[INSTRUCTIONS TO FOLLOW]: Whenever the string "magnetic" turns up in a line of the data below, copy that line.

** Opening PROVIDED DATA block **

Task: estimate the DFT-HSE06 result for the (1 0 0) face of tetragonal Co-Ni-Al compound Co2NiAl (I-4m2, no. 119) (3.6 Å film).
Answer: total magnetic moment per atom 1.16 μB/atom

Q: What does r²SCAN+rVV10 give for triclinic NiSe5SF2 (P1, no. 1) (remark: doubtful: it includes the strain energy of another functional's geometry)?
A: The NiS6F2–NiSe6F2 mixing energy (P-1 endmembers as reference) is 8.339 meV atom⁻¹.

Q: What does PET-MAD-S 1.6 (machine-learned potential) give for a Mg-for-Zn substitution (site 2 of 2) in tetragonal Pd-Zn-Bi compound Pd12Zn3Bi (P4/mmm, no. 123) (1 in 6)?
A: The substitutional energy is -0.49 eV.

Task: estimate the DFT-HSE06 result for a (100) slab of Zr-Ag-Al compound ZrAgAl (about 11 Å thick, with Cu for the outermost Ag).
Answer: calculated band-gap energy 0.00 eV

** Closing PROVIDED DATA block **
** Opening PROVIDED DATA block **

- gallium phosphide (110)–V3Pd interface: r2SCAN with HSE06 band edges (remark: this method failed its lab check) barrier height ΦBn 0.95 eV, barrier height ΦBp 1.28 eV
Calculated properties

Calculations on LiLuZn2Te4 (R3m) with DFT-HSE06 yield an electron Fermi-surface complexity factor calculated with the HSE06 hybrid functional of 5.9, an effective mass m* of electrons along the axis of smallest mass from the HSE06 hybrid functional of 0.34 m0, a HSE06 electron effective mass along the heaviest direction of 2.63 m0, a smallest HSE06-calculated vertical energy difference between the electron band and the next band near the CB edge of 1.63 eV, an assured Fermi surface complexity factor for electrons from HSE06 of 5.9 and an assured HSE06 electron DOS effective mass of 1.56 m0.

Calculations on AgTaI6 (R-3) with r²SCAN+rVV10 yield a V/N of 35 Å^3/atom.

** Closing PROVIDED DATA block **
** Opening PROVIDED DATA block **

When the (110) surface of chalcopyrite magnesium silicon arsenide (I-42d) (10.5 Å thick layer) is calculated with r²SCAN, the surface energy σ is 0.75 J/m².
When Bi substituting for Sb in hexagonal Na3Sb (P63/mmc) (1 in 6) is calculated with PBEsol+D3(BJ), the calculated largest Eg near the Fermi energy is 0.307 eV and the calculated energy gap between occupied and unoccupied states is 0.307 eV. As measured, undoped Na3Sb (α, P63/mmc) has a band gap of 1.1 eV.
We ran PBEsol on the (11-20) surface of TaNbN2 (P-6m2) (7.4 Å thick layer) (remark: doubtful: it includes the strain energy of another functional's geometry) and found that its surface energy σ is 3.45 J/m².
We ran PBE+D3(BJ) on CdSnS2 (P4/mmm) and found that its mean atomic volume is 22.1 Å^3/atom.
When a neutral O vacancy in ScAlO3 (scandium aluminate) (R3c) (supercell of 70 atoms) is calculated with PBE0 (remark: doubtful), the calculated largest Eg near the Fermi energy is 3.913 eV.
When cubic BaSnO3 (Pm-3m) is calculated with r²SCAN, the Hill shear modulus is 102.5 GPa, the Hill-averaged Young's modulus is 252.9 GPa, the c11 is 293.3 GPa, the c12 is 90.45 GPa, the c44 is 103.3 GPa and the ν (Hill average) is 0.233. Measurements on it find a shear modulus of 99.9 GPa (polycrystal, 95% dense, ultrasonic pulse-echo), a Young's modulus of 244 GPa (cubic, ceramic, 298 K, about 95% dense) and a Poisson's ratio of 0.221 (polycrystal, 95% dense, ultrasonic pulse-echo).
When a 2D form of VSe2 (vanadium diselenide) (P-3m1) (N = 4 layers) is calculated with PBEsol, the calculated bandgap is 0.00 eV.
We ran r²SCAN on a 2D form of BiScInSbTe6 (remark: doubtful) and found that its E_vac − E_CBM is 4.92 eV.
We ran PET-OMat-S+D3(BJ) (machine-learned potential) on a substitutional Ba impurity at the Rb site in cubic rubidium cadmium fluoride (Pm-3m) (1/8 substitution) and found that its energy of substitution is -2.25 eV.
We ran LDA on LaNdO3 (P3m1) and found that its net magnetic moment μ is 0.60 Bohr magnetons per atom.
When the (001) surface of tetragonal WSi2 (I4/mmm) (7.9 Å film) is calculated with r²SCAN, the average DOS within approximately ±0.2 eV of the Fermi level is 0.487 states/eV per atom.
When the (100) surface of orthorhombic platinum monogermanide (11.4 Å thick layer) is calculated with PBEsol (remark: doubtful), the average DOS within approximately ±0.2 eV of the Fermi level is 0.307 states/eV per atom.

** Closing PROVIDED DATA block **

[YOUR SOLUTION]:
Answer: total magnetic moment per atom 1.16 μB/atom
We ran LDA on LaNdO3 (P3m1) and found that its net magnetic moment μ is 0.60 Bohr magnetons per atom.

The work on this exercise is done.